> PROBLEM DESCRIPTION
Return, word for word, only the lines of the data below that lie between the line with "Calculations on Ti4C2SbTe" and the line with "Calculations on ordered", those two lines included.

> DATA FOR THE TASK
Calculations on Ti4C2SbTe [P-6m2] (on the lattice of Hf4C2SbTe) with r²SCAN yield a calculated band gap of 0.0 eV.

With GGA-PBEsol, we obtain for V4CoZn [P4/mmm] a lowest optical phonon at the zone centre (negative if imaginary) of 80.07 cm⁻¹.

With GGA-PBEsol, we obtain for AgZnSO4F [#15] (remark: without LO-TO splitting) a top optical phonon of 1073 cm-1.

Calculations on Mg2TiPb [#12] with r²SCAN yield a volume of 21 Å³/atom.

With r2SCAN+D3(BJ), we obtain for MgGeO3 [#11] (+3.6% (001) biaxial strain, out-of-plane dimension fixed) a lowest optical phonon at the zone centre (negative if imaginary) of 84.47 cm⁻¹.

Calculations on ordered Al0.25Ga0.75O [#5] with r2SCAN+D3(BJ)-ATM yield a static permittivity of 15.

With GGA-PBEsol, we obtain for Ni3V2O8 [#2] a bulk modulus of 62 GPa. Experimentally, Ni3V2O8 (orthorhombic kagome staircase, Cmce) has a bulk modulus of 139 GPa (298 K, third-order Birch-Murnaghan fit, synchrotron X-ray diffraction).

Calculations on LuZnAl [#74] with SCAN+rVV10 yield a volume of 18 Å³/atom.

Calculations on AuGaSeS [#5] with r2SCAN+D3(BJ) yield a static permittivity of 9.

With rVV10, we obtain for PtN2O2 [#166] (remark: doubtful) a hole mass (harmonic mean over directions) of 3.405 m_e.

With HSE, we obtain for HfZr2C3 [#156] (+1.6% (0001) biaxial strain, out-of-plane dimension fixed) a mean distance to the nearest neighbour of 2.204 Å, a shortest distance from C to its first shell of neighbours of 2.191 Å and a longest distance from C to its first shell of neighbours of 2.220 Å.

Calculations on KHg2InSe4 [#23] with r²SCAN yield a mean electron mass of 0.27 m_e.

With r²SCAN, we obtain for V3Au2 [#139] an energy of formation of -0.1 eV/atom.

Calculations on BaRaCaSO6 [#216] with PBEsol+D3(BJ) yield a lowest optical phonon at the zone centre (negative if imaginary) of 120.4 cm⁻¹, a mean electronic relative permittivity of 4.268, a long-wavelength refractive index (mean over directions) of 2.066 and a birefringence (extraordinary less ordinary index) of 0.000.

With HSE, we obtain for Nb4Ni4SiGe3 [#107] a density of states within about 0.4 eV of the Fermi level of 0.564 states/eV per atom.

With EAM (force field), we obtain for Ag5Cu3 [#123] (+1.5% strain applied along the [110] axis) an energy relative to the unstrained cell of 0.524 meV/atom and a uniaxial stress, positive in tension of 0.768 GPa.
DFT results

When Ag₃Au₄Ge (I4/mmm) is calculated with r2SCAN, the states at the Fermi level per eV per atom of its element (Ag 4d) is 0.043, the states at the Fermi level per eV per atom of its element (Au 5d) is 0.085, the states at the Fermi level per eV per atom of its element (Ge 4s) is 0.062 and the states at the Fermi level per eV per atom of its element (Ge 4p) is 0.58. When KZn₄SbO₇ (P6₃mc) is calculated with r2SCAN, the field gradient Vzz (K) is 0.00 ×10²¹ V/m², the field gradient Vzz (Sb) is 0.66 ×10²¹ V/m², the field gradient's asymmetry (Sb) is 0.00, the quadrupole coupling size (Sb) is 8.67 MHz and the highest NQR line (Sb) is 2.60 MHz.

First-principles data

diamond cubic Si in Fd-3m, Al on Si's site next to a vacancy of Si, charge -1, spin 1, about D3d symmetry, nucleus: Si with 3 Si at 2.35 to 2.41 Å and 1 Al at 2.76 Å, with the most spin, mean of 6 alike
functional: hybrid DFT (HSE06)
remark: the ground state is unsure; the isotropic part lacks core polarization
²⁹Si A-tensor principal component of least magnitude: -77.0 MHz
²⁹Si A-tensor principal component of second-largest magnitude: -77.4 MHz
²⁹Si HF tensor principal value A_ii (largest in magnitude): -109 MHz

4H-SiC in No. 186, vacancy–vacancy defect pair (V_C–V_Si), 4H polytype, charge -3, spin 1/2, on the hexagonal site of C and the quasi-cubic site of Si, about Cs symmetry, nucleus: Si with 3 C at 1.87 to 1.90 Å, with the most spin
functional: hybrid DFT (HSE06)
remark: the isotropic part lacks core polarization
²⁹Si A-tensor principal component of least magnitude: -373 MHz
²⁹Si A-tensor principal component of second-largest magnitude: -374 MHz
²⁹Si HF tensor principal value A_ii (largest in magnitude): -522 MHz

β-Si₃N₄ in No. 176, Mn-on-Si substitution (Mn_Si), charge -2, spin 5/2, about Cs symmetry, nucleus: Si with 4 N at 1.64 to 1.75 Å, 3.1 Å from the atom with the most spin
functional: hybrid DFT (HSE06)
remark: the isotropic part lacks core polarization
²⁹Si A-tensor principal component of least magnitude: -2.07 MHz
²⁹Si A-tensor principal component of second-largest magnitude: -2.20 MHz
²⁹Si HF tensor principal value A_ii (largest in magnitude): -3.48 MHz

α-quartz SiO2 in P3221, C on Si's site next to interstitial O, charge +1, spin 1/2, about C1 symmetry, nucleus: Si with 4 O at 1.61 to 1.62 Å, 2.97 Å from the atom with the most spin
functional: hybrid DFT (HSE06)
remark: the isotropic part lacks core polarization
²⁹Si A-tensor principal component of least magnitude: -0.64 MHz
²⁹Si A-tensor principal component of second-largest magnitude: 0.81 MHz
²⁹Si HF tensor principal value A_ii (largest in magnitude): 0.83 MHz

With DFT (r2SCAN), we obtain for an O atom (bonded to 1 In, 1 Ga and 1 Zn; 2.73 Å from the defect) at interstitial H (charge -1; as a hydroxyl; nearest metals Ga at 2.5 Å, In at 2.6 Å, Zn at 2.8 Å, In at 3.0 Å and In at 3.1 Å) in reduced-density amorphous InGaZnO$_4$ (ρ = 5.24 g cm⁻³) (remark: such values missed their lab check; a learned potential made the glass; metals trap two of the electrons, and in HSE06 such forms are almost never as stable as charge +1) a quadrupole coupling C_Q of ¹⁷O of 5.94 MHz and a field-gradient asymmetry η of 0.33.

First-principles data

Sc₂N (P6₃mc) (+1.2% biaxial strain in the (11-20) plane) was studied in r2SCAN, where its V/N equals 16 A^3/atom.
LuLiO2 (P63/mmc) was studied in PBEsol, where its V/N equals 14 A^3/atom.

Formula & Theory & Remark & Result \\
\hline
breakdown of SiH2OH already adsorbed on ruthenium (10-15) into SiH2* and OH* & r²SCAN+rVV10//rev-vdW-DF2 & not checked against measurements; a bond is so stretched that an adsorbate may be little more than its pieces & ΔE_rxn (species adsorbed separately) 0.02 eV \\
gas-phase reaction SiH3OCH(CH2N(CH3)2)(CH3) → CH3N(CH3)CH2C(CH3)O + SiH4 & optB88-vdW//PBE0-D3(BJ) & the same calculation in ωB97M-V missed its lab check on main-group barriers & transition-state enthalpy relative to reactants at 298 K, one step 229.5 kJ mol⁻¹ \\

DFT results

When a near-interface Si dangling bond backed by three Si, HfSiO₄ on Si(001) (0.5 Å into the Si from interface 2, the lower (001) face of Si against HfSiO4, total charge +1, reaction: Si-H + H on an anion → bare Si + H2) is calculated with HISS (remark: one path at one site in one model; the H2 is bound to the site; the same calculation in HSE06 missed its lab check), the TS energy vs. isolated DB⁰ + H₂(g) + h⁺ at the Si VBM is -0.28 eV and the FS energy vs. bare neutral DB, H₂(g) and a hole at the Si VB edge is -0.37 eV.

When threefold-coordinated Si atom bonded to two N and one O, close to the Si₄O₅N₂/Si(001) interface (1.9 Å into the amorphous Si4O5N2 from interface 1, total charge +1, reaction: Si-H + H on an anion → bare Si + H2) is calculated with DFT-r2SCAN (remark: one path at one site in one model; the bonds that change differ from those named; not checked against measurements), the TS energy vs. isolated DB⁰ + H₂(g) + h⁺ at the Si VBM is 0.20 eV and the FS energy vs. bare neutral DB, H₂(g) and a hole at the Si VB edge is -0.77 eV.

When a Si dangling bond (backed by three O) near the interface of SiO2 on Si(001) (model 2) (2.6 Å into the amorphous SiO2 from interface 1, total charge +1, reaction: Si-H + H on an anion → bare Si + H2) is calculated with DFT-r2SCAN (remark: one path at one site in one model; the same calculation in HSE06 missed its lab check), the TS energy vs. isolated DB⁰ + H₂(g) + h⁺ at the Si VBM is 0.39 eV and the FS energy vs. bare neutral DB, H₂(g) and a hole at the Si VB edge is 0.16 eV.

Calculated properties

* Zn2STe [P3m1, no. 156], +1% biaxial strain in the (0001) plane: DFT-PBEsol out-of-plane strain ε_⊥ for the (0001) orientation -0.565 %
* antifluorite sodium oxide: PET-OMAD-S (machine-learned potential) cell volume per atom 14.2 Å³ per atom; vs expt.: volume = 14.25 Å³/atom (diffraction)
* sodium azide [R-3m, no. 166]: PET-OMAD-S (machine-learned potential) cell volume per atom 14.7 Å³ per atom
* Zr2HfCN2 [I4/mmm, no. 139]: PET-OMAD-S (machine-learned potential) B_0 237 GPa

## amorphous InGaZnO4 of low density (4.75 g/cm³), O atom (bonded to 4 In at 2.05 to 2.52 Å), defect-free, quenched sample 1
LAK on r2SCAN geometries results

---

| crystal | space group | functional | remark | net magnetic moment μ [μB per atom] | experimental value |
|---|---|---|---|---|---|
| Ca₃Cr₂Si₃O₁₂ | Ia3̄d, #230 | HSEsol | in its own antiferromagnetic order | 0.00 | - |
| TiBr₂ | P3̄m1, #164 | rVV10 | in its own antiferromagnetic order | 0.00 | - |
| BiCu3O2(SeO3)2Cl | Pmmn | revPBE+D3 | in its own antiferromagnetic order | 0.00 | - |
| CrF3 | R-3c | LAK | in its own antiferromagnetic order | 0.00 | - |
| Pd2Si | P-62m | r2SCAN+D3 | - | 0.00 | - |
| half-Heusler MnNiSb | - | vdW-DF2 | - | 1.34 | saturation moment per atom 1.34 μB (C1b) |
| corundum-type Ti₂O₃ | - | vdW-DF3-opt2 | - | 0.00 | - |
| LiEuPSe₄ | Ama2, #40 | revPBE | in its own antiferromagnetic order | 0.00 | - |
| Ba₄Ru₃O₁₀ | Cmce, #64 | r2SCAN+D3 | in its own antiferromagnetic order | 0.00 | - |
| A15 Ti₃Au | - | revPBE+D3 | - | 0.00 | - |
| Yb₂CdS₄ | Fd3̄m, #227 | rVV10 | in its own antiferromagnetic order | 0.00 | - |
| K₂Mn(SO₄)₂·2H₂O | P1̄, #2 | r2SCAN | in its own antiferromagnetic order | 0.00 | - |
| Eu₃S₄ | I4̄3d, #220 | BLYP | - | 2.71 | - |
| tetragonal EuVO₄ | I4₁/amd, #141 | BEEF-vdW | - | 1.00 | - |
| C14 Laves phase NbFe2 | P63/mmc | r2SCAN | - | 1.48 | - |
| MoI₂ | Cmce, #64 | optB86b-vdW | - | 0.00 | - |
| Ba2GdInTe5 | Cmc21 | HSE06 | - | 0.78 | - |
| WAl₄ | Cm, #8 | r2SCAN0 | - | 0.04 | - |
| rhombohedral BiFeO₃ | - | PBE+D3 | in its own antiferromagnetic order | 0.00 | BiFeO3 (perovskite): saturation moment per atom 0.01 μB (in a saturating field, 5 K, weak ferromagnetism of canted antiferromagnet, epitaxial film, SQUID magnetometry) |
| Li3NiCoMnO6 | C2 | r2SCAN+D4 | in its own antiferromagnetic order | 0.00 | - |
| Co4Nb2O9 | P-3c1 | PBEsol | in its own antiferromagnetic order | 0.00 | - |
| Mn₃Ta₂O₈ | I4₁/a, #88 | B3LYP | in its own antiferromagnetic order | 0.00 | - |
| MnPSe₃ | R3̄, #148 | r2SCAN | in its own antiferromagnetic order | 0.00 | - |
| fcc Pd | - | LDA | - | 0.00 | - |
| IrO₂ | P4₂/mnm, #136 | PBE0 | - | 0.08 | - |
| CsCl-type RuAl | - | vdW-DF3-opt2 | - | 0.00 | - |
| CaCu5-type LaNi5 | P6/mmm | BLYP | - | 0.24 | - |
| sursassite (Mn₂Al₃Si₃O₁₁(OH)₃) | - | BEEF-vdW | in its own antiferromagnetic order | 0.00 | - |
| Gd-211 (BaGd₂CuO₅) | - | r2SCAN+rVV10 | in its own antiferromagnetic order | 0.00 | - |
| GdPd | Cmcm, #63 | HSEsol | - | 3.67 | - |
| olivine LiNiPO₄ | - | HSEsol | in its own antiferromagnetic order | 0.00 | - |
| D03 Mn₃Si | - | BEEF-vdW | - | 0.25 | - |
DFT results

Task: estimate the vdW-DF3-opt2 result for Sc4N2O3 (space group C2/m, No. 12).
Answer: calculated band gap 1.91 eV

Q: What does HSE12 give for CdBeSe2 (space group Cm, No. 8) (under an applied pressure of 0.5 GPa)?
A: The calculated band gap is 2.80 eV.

==

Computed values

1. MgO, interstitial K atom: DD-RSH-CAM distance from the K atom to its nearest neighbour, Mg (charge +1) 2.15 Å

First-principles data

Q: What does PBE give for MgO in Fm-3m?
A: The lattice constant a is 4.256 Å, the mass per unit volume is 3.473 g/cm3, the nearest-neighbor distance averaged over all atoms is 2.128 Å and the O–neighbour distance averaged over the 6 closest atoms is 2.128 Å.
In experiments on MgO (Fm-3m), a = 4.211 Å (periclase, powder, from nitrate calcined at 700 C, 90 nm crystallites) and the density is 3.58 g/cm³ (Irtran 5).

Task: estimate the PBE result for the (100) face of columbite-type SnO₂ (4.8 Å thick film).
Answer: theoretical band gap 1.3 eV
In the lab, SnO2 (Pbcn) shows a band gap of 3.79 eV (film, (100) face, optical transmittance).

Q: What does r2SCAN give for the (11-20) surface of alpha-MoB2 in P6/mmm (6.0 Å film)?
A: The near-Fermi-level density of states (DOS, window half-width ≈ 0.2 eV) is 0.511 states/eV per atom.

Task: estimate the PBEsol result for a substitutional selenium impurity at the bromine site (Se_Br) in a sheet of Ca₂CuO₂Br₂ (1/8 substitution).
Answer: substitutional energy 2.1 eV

> TASK OUTPUT
Calculations on Ti4C2SbTe [P-6m2] (on the lattice of Hf4C2SbTe) with r²SCAN yield a calculated band gap of 0.0 eV.

With GGA-PBEsol, we obtain for V4CoZn [P4/mmm] a lowest optical phonon at the zone centre (negative if imaginary) of 80.07 cm⁻¹.

With GGA-PBEsol, we obtain for AgZnSO4F [#15] (remark: without LO-TO splitting) a top optical phonon of 1073 cm-1.

Calculations on Mg2TiPb [#12] with r²SCAN yield a volume of 21 Å³/atom.

With r2SCAN+D3(BJ), we obtain for MgGeO3 [#11] (+3.6% (001) biaxial strain, out-of-plane dimension fixed) a lowest optical phonon at the zone centre (negative if imaginary) of 84.47 cm⁻¹.

Calculations on ordered Al0.25Ga0.75O [#5] with r2SCAN+D3(BJ)-ATM yield a static permittivity of 15.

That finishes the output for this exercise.